Reviews

High Society

As a movie, High Society was a thief that stole its class. It’s not the familiar MGM polish that’s kept the memory alive, it’s the glittering cast (Crosby, Kelly, Sinatra) plus a small handful of great Cole Porter numbers. So when Arthur Kopit, the playwright of Indians and book writer of Nine, was hired to craft a full-on stage musical from such thin material – itself a flat retread of The Philadephia Story – he had a job on his hands.

Kopit’s answer was to throw songs at it. Heaven knows, the Porter back catalogue is rich in forgotten gems, and a fair few of these turn up in the stage show. Happily it kind of works, as the limp plot now merely serves to link up the numbers.

Director John Plews has had the bold idea of transposing the action to a privileged England. That kind of works too: the True Love is now moored on the Solent, the wannabe millionaires are US interlopers and the British class system rules the roost. It all fits together nicely, although problems lurk beneath.

The romantic shenanigans of society princess Tracy with her ex, Dexter, her soon-to-be second husband George and her sudden squeeze Mike have a sophisticated insouciance when played out in cool America, but this anglicised version takes us to Sandy Wilson country.

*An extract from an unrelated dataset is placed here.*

Computed values

[LDA] tetragonal (P42/nmc) ZrO2 with Ce on 6.25% of the cation sites, clamped to the polar phase's (001) plane at -3% biaxial strain, in its own lowest orientation, one quasi-random Zr30Ce2O64 cell (remark: the same calculation in r2SCAN+rVV10 missed its lab check): energy relative to the polar orthorhombic Pca2_1 film = -44.8 meV per formula unit
[r²SCAN+rVV10] clean Mo(110), reaction RuO4 → RuO3* + O* (dissociative adsorption), 1.12 nm² cell (remark: not checked against measurements; other bonds change too): reaction energy relative to the separated reactants = -10.21 eV
[PBEsol] alpha-cristobalite SiO2 (101) surface carrying 4.9 × 10¹⁴ single silanols/cm², band of the rock of NH2 bonded to Hf (one mode per cell) at the reacting site after the step O-HfCl3* + NH3 → O-HfCl2(NH2)* + HCl (earlier: HfCl4 binds at O-H and loses Cl as HCl), 1.6 nm² cell (remark: not checked against measurements; the product may have lower forms; rough, from few k-points): absolute IR intensity A per cell (E ∥ surface, both directions summed) = 51 km/mol
[CCSD(T)//ωB97X-D3(BJ)] the gas-phase dissociative ionization e⁻ + SiMeCl3 → SiCl3⁺ + CH3 + 2 e⁻ (remark: not checked against measurements): thermodynamic energy threshold E_thr at 0 K = 11.85 eV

When lecherous Uncle Willie addresses “I’m Getting Myself Ready for You” to young Liz (an excellent Hayley Emma Otway), The Boy Friend’s Lord Brockhurst is practically in the room.

The orchestrations detract further from the show’s idiom. The instrumental sound is too modern and it drowns the singers. Electric guitars may be swelegant but they’re certainly not elegant, and MD Tom Kelly’s frenetic tempi don’t help.

This fringe production is astonishingly stylish in other ways, though. An outstanding ensemble (Nicola Martin, Brendan Matthew, Adam Pritchard and Yasmin Wakefield) sing, dance, change props and steal scenes with Broadway aplomb. Lee Proud’s choreography is a tight delight and Fi Russell’s scrim set allows for several neat ‘gauze’ moments.

Kirby Hughes is an oddly kooky Tracy, but she overacts with panache and makes an interesting counterpart to Peter Kenworthy’s low-key Dexter. Elsewhere in the cast some less convincing performers have wrongly decided that more is more, but these do not include Jessica Bastick-Vines who gets away with murder as Tracy’s brattish sister. The star turn, though, comes from Brendan Cull in the Sinatra role. He is constantly, sardonically alive, even in his silences.

This is a production that reaches heroically beyond its grasp and, for the most part, gets there. At times it’s hard to remember we’re sitting in a room above a pub.